What this task involves
Beneath this line is the data. Output exactly the lines from the line with "Calculations on trigonal" to the line with "With GW (G0W0 from PBE), we obtain for cubic", both ends included, and nothing more.
=== Section Start ===
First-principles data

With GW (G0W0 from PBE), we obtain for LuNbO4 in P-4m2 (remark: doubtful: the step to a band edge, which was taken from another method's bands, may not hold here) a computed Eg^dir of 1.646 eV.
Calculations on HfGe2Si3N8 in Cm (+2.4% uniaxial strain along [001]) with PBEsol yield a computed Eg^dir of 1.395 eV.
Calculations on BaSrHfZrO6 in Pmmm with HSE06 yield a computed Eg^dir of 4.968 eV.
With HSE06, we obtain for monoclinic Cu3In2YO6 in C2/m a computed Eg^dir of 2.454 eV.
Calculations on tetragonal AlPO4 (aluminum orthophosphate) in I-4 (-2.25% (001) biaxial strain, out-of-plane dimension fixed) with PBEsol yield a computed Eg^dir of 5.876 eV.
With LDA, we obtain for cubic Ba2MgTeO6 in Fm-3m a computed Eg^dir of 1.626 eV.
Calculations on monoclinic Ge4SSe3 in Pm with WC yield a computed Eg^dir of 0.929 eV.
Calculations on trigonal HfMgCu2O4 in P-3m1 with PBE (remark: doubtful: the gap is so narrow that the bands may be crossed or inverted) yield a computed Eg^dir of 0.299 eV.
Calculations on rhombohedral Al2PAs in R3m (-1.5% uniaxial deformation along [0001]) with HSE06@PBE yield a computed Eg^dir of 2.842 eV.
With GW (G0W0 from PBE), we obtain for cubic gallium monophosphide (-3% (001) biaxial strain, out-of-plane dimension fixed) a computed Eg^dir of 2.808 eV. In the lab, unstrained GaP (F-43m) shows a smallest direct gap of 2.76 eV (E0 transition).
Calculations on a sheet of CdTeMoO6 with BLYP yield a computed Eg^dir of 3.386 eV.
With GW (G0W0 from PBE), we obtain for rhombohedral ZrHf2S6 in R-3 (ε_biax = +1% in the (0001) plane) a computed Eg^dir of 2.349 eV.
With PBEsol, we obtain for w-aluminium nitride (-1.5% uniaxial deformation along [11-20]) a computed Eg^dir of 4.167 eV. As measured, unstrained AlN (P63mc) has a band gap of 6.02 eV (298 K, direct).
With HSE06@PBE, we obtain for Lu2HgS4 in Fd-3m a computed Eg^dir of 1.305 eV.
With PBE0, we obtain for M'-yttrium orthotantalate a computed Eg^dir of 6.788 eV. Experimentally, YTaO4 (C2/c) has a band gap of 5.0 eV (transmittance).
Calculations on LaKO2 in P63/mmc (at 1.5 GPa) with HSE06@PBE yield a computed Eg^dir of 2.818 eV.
=== Section End ===
Answer
Calculations on trigonal HfMgCu2O4 in P-3m1 with PBE (remark: doubtful: the gap is so narrow that the bands may be crossed or inverted) yield a computed Eg^dir of 0.299 eV.
Calculations on rhombohedral Al2PAs in R3m (-1.5% uniaxial deformation along [0001]) with HSE06@PBE yield a computed Eg^dir of 2.842 eV.
With GW (G0W0 from PBE), we obtain for cubic gallium monophosphide (-3% (001) biaxial strain, out-of-plane dimension fixed) a computed Eg^dir of 2.808 eV. In the lab, unstrained GaP (F-43m) shows a smallest direct gap of 2.76 eV (E0 transition).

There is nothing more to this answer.